Train a model

Create an export and train a model in one call. Returns the trained model.

train_pipeline() chains export creation, training, and model fetch. The export is auto-named so the workflow doesn’t collide with exports you’ve created manually.

from pictograph import Client
from pictograph.pipelines import train_pipeline

client = Client()

run, model = train_pipeline(
    client,
    "road-signs",
    pipeline="yolox",
    gpu="a10g",
    config={"epochs": 50, "batch_size": 16},
)

if model:
    client.models.download(model.id, "./yolox.onnx")

Signature

train_pipeline(
    client: Client,
    dataset_name: str,
    *,
    pipeline: PipelineType,
    gpu: GpuType = "a10g",
    name: str | None = None,
    config: dict[str, Any] | None = None,
    export_name: str | None = None,
    class_filter: list[str] | None = None,
    status_filter: str = "complete",
    wait: bool = True,
    poll_interval: float = 5.0,
    timeout: float = 7200.0,
) -> tuple[TrainingRun, Model | None]

Argument	Default	Purpose
`dataset_name`	required	Project to train on
`pipeline`	required	`yolox`, `sm_pytorch`, `classification`, `rfdetr_detection`, `rfdetr_segmentation`
`gpu`	`"a10g"`	`a10g`, `a100`, or `h100`
`name`	auto	Run name (defaults to `<pipeline>-run-<timestamp>`)
`config`	`{}`	Hyperparameters (`epochs`, `batch_size`, `learning_rate`, `image_size`)
`export_name`	auto	Defaults to `<pipeline>-<timestamp>`
`class_filter`	`None`	Train only on these classes
`status_filter`	`"complete"`	Only include images at this annotation status
`wait`	`True`	When `True`, block until training terminates and fetch the model
`poll_interval`	`5.0`	Seconds between polls
`timeout`	`7200`	Max seconds to wait (2 hours)

Pipelines

`pipeline`	Output	When to pick it
`yolox`	Object detection (boxes)	Speed, edge deployment, small datasets
`sm_pytorch`	Semantic segmentation	Pixel-wise class maps
`classification`	Image classification	Tag-style labels with no geometry
`rfdetr_detection`	Object detection	Higher mAP than YOLOX on harder data
`rfdetr_segmentation`	Instance segmentation (polygons + masks)	Best per-instance mask accuracy

GPU tiers

`gpu`	Pick for
`a10g` (default)	YOLOX, classification, RF-DETR-detection
`a100`	Large RF-DETR, big batch sizes
`h100`	Last resort — only when A100 OOMs

The dataset must have at least 5 images with the chosen status_filter so the worker can split train / val / test.

What happens under the hood

1. client.exports.create(dataset, "<pipeline>-<timestamp>", format="pictograph",
                         include_images=True, class_filter=…, status_filter=…)
   → waits for the export to finish.

2. client.training.create(dataset, export_name, pipeline_type=…, name=…,
                          config=…, gpu_type=…, wait=…, timeout=…)
   → kicks off the run; polls until terminal when wait=True.

3. client.models.get(run.model_id)
   → returns the trained model — only when wait=True and status=="completed".

Async usage

Pass wait=False to fire-and-forget:

run, _ = train_pipeline(client, "road-signs", pipeline="yolox", wait=False)
print("queued:", run.id)

# Poll yourself later.
run = client.training.get(run.id)
if run.status == "completed":
    model = client.models.get(run.model_id)

Hyperparameters

config keys are pipeline-specific.
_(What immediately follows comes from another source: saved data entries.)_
Calculated properties

Rb3YPu2S6 [C2/m]; r²SCAN+rVV10 shifted to the HSE06 gap; index of refraction at 589 nm for light polarized perpendicular to the ab-plane 2.07; refractive index n along [100] at λ = 589 nm 2.27; index of refraction for b-polarized light (589 nm) 2.29
Li2NiCoF6 [R3]; r²SCAN+U shifted to the HSE06 gap; n_⊥c (λ = 589 nm) 1.51; index of refraction for c-polarized light (589 nm) 1.50
C16H19BrFeO3 [P21, no. 4]; r²SCAN+rVV10 shifted to the HSE06 gap; n at 589 nm along the indicatrix axis 25° from the crystallographic c axis 1.68; refractive index n at 28° from [100] (λ = 589 nm) 1.72; index of refraction for b-polarized light (589 nm) 1.74
Ba2 K1 P5 [Cmc21, no. 36]; r²SCAN+rVV10 shifted to the HSE06 gap; refractive index n along [100] at λ = 589 nm 3.69; index of refraction for b-polarized light (589 nm) 2.66; index of refraction for c-polarized light (589 nm) 3.12
FrGeCl3 [R3m]; r²SCAN+rVV10 shifted to the HSE06 gap; n_⊥c (λ = 589 nm) 2.14; index of refraction for c-polarized light (589 nm) 2.09
Cs1 K4 O6 Re1 [C2/m, no. 12]; r²SCAN shifted to the HSE06 gap; index of refraction for b-polarized light (589 nm) 1.99; refractive index n at 29° from [100] (λ = 589 nm) 1.99; n at 589 nm along the indicatrix axis 45° from the crystallographic c axis 2.05
Bi1 Ni1 O8 V2 [P-3m1, no. 164]; r²SCAN+U shifted to the HSE06 gap; n_⊥c (λ = 589 nm) 2.59; index of refraction for c-polarized light (589 nm) 2.71
Fe1 I4 Li1 [P-42c, no. 112]; r²SCAN+U+rVV10 shifted to the HSE06 gap; n_⊥c (λ = 589 nm) 2.45; index of refraction for c-polarized light (589 nm) 2.47
Au1 Ca1 La1 Te3 [P21/m, no. 11]; r²SCAN+rVV10 shifted to the HSE06 gap; index of refraction for b-polarized light (589 nm) 3.47; n at 589 nm along the indicatrix axis 22° from the crystallographic c axis 3.48; refractive index n at 10° from [100] (λ = 589 nm) 3.80
K2 N4 P1 V1 [I-4, no. 82]; r²SCAN shifted to the HSE06 gap; n_⊥c (λ = 589 nm) 2.68; index of refraction for c-polarized light (589 nm) 2.63
Cs1 F5 Tc1 [Imma, no. 74]; r²SCAN shifted to the HSE06 gap; refractive index n along [100] at λ = 589 nm 1.53; index of refraction for b-polarized light (589 nm) 1.55; index of refraction for c-polarized light (589 nm) 1.56
Ag2 F6 H3 [C2/c, no. 15]; r²SCAN shifted to the HSE06 gap; index of refraction for b-polarized light (589 nm) 0.69; refractive index n at 6° from [100] (λ = 589 nm) 1.28; refractive index at 589 nm nearly normal to the ab plane 1.60
RaCeO3 [Imma]; r²SCAN shifted to the HSE06 gap; refractive index n along [100] at λ = 589 nm 2.12; index of refraction for b-polarized light (589 nm) 2.13; index of refraction for c-polarized light (589 nm) 2.14
C4H8Br4STe [P-1, no. 2]; r²SCAN+rVV10 shifted to the HSE06 gap; refractive index n at 31° from [100] (λ = 589 nm) 2.36; n at 589 nm along the indicatrix axis 25° from the crystallographic c axis 2.44; index of refraction at 589 nm along a principal axis tilted 40° from b 2.52
Au1 Br8 Fe2 Tl1 [P-1, no. 2]; r²SCAN+U+rVV10 shifted to the HSE06 gap; refractive index n at 37° from [100] (λ = 589 nm) 2.15; n at 589 nm along the indicatrix axis 43° from the crystallographic c axis 2.26; index of refraction at 589 nm along a principal axis tilted 54° from b 2.38
C8H8Cl2O6 [P21/c, no. 14]; r²SCAN+rVV10 shifted to the HSE06 gap; refractive index at 589 nm nearly normal to the ab plane 1.55; index of refraction for b-polarized light (589 nm) 1.92; refractive index n at 6° from [100] (λ = 589 nm) 1.96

Common ones across pipelines:

Key	Type	Typical
`epochs`	int	30–100
`batch_size`	int	8 / 16 / 32
`learning_rate`	float	`0.001`–`0.01`
`image_size`	int	`640` (YOLOX), `1024` (segmentation)

Unsupported keys are ignored.

Errors

Status	Exception	Cause
404	`NotFoundError`	Dataset missing or has no `status_filter`-matching images
422	`ValidationError`	Pipeline or GPU invalid, or dataset has fewer than 5 annotated images
402	`PaymentRequiredError`	Insufficient credits for the estimated training minutes
408	`PollTimeoutError`	`wait=True` and `timeout` elapsed (the run continues; poll later)
5xx	`ApiError`	Training run failed — inspect `run.error_message`